The current wedding season – which is on at full blast, in more ways than one – provides topical evidence. Ever since Mira Nair’s Monsoon Wedding, marriage a la mode in India has gained a distinctive Punjabi flavour, from the reception of the bhangra-dancing barat to the celebratory dinner which would be incomplete without the inclusion of butter paneer masala and makhni dal with an extra dollop of asli ghee thrown in to give a touch more josh.

    Weddings apart, Punjab and Punjabi ways seem to set the pace for the rest of India in everyday walks of life. The salwar-kameez has long been a rival of the sari as the unofficial national dress for Indian women.
And while Hindi might still meet with resistance from diehard lingual chauvinists south of the Vindhyas, even such regional jingoists seem to have little or no difficulty in swallowing either the ‘arre, yaar’ Punjabified ‘dialogues’ of Bollywood or that ultimate in north-south fusion cuisine: the tandoori tikka dosa.

    What is it about Punjab – or at least the common perception of it – that makes it such a dominant feature of  the Indian mindscape? In many ways, Punjab could be said to be the Texas of India: larger than life, and twice as loud in proclaiming as much. Punjab’s legendary zest for life and living is perhaps best summed up in the old saying that beer is the sixth river that flows through the Land of the Five Rivers, the unabashed culture of which is agri-culture. This image of backslapping boisterousness is amplified and echoed by the Punjabi ‘doublespeak’ of rhyming slang – which has rapidly infiltrated other vernacular languages – whereby a drink becomes ‘drink-shrink’, which you have at a ‘party-sharty’ with your ‘pal-shals’. Such verbal largesse – why make do with one word when using two is so much better? – reflects the bountiful generosity of the land and the people who pioneered the Green Revolution in the country.

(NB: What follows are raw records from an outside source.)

ML-DFT-HSE06 gives Bi2GeO8SnTe2 (P4_2/mbc) a predicted band gap of 1.56 eV.
ML-DFT-r2SCAN gives crystalline Al3W on amorphous Al2O3 (remark: a learned potential made the glass; this method failed a lab check) an effective metal work function of 3.78 eV.
ML-DFT-r2SCAN gives Ca2U2GaB8Ru2 (Cm) an elastic shear modulus of 98 GPa.
ML-DFT-r2SCAN predicts that Au4FeGe4SiSr4 (R-3m) has a formation energy of -0.59 eV per atom.
ML-r²SCAN with HSE06's shift gives amorphous Zr84Hf16 oxynitride with 43% N (remark: a learned potential made the glass; this method failed a lab check) a predicted Tauc-plot optical bandgap of 3.11 eV.
ML-r²SCAN+rVV10 with HSE06 band edges predicts that monolayer ZrNCl contacted by Fe(110) (remark: this method failed a lab check) has an n-type Schottky barrier height of 0.07 eV.
ML-DFT-HSE06 gives BiGaO8Sb2 (C2/c) an electronic dielectric constant of 4.42.
ML-DFT-r2SCAN predicts that Bi2CoO5 (P2_1/c) has an effective mass of holes of 4.0 m₀.
ML-r²SCAN+rVV10 predicts that K2MgP2Zn (Ibam) (remark: without LO-TO splitting) has a highest phonon wavenumber at q = 0 (without LO–TO splitting) of 336 cm-1.
ML-DFT-HSE06 gives chromium on the mercury site in HgMoSe4W (P2_1/m) (remark: further charges may be stable) a (0/−1) level relative to the valence band maximum of 0.97 eV.
ML-DFT-r2SCAN gives Pt2ScZr (Cmcm) a predicted band gap of 0.00 eV.
ML-DFT-r2SCAN gives Pt5Ga3 on InGaP2(001) an interface energy of 0.49 J/m^2.
ML-DFT-r2SCAN gives Sr0.43Mg0.37Ta0.2O0.76N0.36 glass (remark: a learned potential made the glass) a formation energy per atom (ΔE_f) of -2.30 eV per atom.
ML-r²SCAN+rVV10 with HSE06 band edges gives monolayer α-In2Se3 (tetrahedral In down) contacted by TiTe2 (remark: this method failed a lab check) an n-type Schottky barrier height of 1.00 eV.
ML-r²SCAN+rVV10 gives Tl2ZnCl4 (P21212) a predicted band gap of 3.98 eV.
ML-r²SCAN+rVV10 with HSE06 band edges predicts that Fm-3m NaBr(100) on an I4_1/a BaWO4(112) substrate has a hole barrier from NaBr into BaWO4 of 1.17 eV.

amorphous Co66Zr21Si13 | ML-DFT-r2SCAN (remark: a learned potential made the glass; the modulus is about 15% above a fully relaxed glass's) | Young modulus: 144 GPa
amorphous 67.1SnO2–19.8Ga2O3–13.2BaO (mol%) | ML-r2SCAN+rVV10 (remark: a learned potential made the glass) | ΔEf: -1.93 eV per atom
Mo3Si on top of 4H-SiC (0001) | ML-r2SCAN with HSE06 band edges (remark: this method failed a lab check) | n-SBH: 1.18 eV
Al2O3 with a crystalline MoTaN2 overlayer | ML-DFT-r2SCAN (remark: a learned potential made the glass) | unrelaxed work of separation: 1.25 J/m²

ZrWFe in Imma, (001)-oriented surface / ML-r2SCAN / surface energy σ: 2.7 J/m²
CsNa2TlSiO4 in Ima2, (100)-oriented surface / ML-r2SCAN+rVV10 / valence band maximum below the vacuum level: 4.3 eV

    But perhaps the most distinctive trait of Punjabis is their mobility. In a country of internal migrants, the Punjabi stands out as the most energetic and adventuresome of them all. In direct opposition to the parochial ‘sons of the soil’ ideology as expressed by the likes of Bal and Raj Thackeray, the Punjabi stands for a ‘sons of the toil’ attitude which indicates a willingness and an ability to go wherever there is work to be found or an opportunity for an enterprise to be run. The cartoon showing the US astronauts landing on the lunar surface only to be greeted by a Punjabi who’s set up a tea stall there says it all.
Indeed the Punjabi dhaba, providing rest and refreshment to the weary traveller through the length and breadth of the country, is as much an integral part of India’s social geography as the pub once was of the British landscape. It is this an-nationalism which suggests that it’s no bad thing at all for Punjab to embrace in its hearty jhappi the whole of India that is Bharat-Wharat.